Bossi’s take: Funny story here. I still have an email that Kuzma sent to us at Rivals.com in August of 2011 asking us to simply set up a profile for him. Long story short, we hadn’t yet seen him so it took a bit of time to get him all set up. He also bounced around high schools some. But, in the summer of 2013 he really caught my eye playing alongside Josh Jackson for Michigan-based Dorian’s Pride. He was likely going to land inside the next Rivals150. Instead, he elected to skip prep school and enroll at Utah where he redshirted in 2013-14. He blossomed his final two years at Utah and is now one of the top young wings in the NBA.
Bossi’s take: Woof. I’ll include these guys together because we managed to leave not one, but two, players from the same class who became first-round draft picks out of the national rankings.
When I saw Smith in high school he was a hard playing and really athletic guy playing mostly on the interior at 6-foot-4. I don’t think there was any way to see he was going to be a one-and-done. Culver, on the other hand, was in the Rivals150 for a while and was a guy that we really liked. However, we let a few off performances discourage us. Took him out of the rankings and ended up with egg on our face when he ended up a top-10 draft pick after just two years of college.
Bossi’s take: On one hand, Anunoby didn’t play a ton before his senior year due to injury. On the other hand, I saw plenty of him as a high schooler and even saw him near the very end of his senior year when he came to play in Kansas City where I live. He had a rough game against a Kansas City (Mo.) Rockhurst team with no real talent to speak of. I loved his size, I loved his athleticism and I had heard about all the big games he had been having. However, each time I saw him he had poor outings and I just couldn’t justify ranking him because I never saw him play well in person. It happens.

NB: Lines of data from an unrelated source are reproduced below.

Cu 5.318 1.831 0
Cu 8.983 1.831 0.001
Cu 0.018 3.595 0
Cu 3.556 3.594 0.002
Cu 7.151 3.574 0.001
Cu 1.787 5.363 0
Cu 5.364 5.363 0.002
Cu 3.557 7.131 0
Cu 7.151 7.153 -0.001
Cu 1.787 8.938 0
Cu 5.319 8.896 -0.001
Cu 8.984 8.896 0
Cu 1.786 -0.001 1.789
Cu 8.983 0 1.831
Cu 0.013 1.798 1.797
Cu 3.561 1.795 1.798
Cu 7.15 1.83 1.832
Cu 1.788 3.581 1.793
Cu 5.354 3.587 1.798
Cu 8.945 3.59 1.795
Cu 0.003 5.364 1.792
Cu 3.57 5.364 1.793
Cu 7.15 5.363 1.787
Cu 1.786 7.147 1.792
Cu 5.355 7.139 1.798
Cu 8.946 7.136 1.797
Cu 0.012 8.93 1.797
Cu 3.562 8.929 1.797
Cu 7.151 8.896 1.832
Cu 5.32 10.726 1.831
Cu 0.019 -0.001 3.595
Cu 3.555 -0.001 3.595
Cu 7.151 -0.001 3.576
Cu 1.786 1.793 3.581
Cu 5.354 1.796 3.59
Cu 8.946 1.797 3.588
Cu 0.002 3.581 3.58
Cu 3.57 3.58 3.58
Cu 7.151 3.595 3.594
Cu 1.787 5.364 3.579
Cu 5.359 5.362 3.58
Cu 8.943 5.364 3.581
Cu 0.003 7.146 3.58
Cu 3.572 7.146 3.581
Cu 7.149 7.132 3.595
Cu 1.788 8.932 3.582
Cu 5.354 8.93 3.59
Cu 8.946 8.93 3.588
Cu 1.787 0 5.364
Cu 5.362 0 5.365
Cu 8.94 -0.001 5.362
Cu 0.002 1.793 5.362
Cu 3.57 1.794 5.364
Cu 7.151 1.789 5.363
Cu 1.786 3.581 5.363
Cu 5.359 3.579 5.364
Cu 8.944 3.582 5.364
Cu 0.003 5.365 5.363
Cu 3.572 5.362 5.364
Cu 7.151 5.363 5.364
Cu 1.789 7.146 5.364
Cu 5.358 7.145 5.363
Cu 8.942 7.147 5.364
Cu 0.004 8.932 5.363
Cu 3.572 8.934 5.365
Cu 7.151 8.937 5.364
Cu 0.019 0 7.132
Cu 3.555 0 7.132
Cu 1.786 1.795 7.145
Cu 5.356 1.796 7.139
Cu 8.947 1.796 7.137
Cu 0.003 3.581 7.146
Cu 3.571 3.58 7.147
Cu 7.152 3.594 7.132
Cu 1.788 5.362 7.148
Cu 5.358 5.363 7.146
Cu 8.942 5.364 7.147
Cu 0.004 7.146 7.148
Cu 3.572 7.145 7.147
Cu 7.15 7.131 7.133
Cu 1.788 8.934 7.146
Cu 5.355 8.929 7.139
Cu 8.948 8.93 7.137
Cu 7.151 0 7.152
Cu 1.789 0 8.938
Cu 5.319 -0.001 8.896
Cu 8.982 0.001 8.897
Cu 0.013 1.797 8.93
Cu 3.563 1.797 8.93
Cu 7.15 1.83 8.896
Cu 1.788 3.579 8.935
Cu 5.355 3.59 8.931
Cu 8.947 3.588 8.93
Cu 0.005 5.362 8.935
Cu 3.571 5.363 8.935
Cu 7.152 5.363 8.94
Cu 1.787 7.145 8.934
Cu 5.356 7.136 8.932
Cu 8.948 7.139 8.929
Cu 0.013 8.931 8.929
Cu 3.562 8.929 8.93
Cu 7.151 8.897 8.895
Cu 8.938 5.364 10.726
Cu 0.019 7.132 10.726

A periodic cell (Cu108Ta), relaxed in r2SCAN:
109
Lattice="10.727 0 0 0 10.727 0 0 0 10.727" pbc="T T T"
Cu 5.371 1.779 0.01
Cu 10.717 7.16 0.011
Cu 1.816 8.909 -0.001
Cu 8.918 8.955 0.036
Cu 7.166 10.713 0.037
Cu 9.349 0.418 1.376
Cu 6.723 8.523 1.364
Cu 3.541 1.79 1.76
Cu 7.165 1.753 1.807
Cu 0.174 1.959 1.828
Cu 1.829 3.617 1.779
Cu 5.358 3.603 1.76
Cu 8.937 3.562 1.79
Cu 0.002 5.331 1.757
Cu 3.53 5.317 1.779
Cu 7.151 5.37 1.791
Cu 5.19 6.969 1.826
Cu 1.819 7.147 1.758
Cu 8.918 7.185 1.804
Cu 3.589 8.938 1.79
Cu 10.689 8.952 1.807
Cu 1.776 10.724 1.791
Cu 5.397 10.714 1.808
Ta 8.045 9.815 2.699
Cu 5.182 1.964 3.541
Cu 0.182 6.965 3.536
Cu 1.815 1.79 3.607
Cu 8.923 1.75 3.564
Cu 0.001 3.605 3.607
Cu 3.53 3.618 3.591
Cu 7.151 3.561 3.578
Cu 1.834 5.315 3.589
Cu 5.358 5.331 3.608
Cu 8.937 5.375 3.576
Cu 3.546 7.146 3.606
Cu 7.165 7.186 3.561
Cu 1.775 8.937 3.577
Cu 5.397 8.956 3.562
Cu 3.583 10.725 3.578
Cu 10.69 10.706 3.562
Cu 6.731 0.427 3.998
Cu 9.372 8.505 4.006
Cu 7.168 8.953 5.33
Cu 8.923 10.707 5.332
Cu 1.817 0.03 5.371
Cu 3.558 1.813 5.394
Cu 10.716 1.779 5.358
Cu 1.783 3.572 5.385
Cu 5.336 3.589 5.393
Cu 8.967 3.607 5.369
Cu 0.024 5.346 5.393
Cu 7.118 5.331 5.369
Cu 3.577 5.364 5.384
Cu 1.803 7.123 5.392
Cu 5.371 7.16 5.358
Cu 3.543 8.908 5.37
Cu 7.19 1.964 5.547
Cu 8.895 6.969 5.548
Cu 0.18 8.979 5.549
Cu 5.185 10.688 5.54
Cu 8.937 8.937 7.143
Cu 7.151 10.725 7.142
Cu 0.002 0.029 7.186
Cu 3.53 0.01 7.199
Cu 1.784 1.804 7.153
Cu 5.336 1.813 7.17
Cu 8.968 1.791 7.184
Cu 0.017 3.573 7.152
Cu 3.563 3.584 7.163
Cu 7.139 3.619 7.2
Cu 8.948 5.316 7.202
Cu 1.796 5.355 7.164
Cu 5.344 5.364 7.153
Cu 0.023 7.123 7.171
Cu 3.577 7.132 7.152
Cu 7.118 7.146 7.186
Cu 1.832 8.925 7.201
Cu 5.359 8.909 7.184
Cu 1.828 0.009 8.9
Cu 5.36 0.029 8.911
Cu 0.025 1.813 8.926
Cu 3.575 1.804 8.943
Cu 7.12 1.789 8.91
Cu 1.795 3.585 8.932
Cu 5.343 3.572 8.944
Cu 8.95 3.618 8.9
Cu 7.138 5.317 8.899
Cu 0.015 5.364 8.944
Cu 3.565 5.353 8.932
Cu 1.784 7.131 8.944
Cu 5.335 7.124 8.927
Cu 8.965 7.146 8.913
Cu -0.001 8.909 8.912
Cu 3.529 8.927 8.897
Cu 7.15 8.938 8.954
Cu 8.936 10.725 8.951
Cu 5.183 8.978 10.547
Cu 8.9 1.959 10.553
Cu 7.184 6.971 10.556
Cu 0.168 10.69 10.556
Cu 3.545 0.029 10.725
Cu 1.801 1.813 10.703
Cu 0.024 3.588 10.703
Cu 3.576 3.572 10.711
Cu 7.121 3.602 10.725
Cu 5.335 5.343 10.702
Cu 8.967 5.332 10.725
Cu 1.785 5.364 10.712
Cu 3.56 7.124 10.703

Bossi’s take: We got roasted for our low ranking of Burke when we did it and in retrospect it was well deserved. Heck, I even thought that we had done him a favor by even keeping him in the Rivals150. I just wasn’t at all sold on him being a Big Ten guard. Turns out I was way off on that one because just two years later he was the Big Ten and National Player of the Year before getting taken No. 9 overall in the 2013 NBA Draft.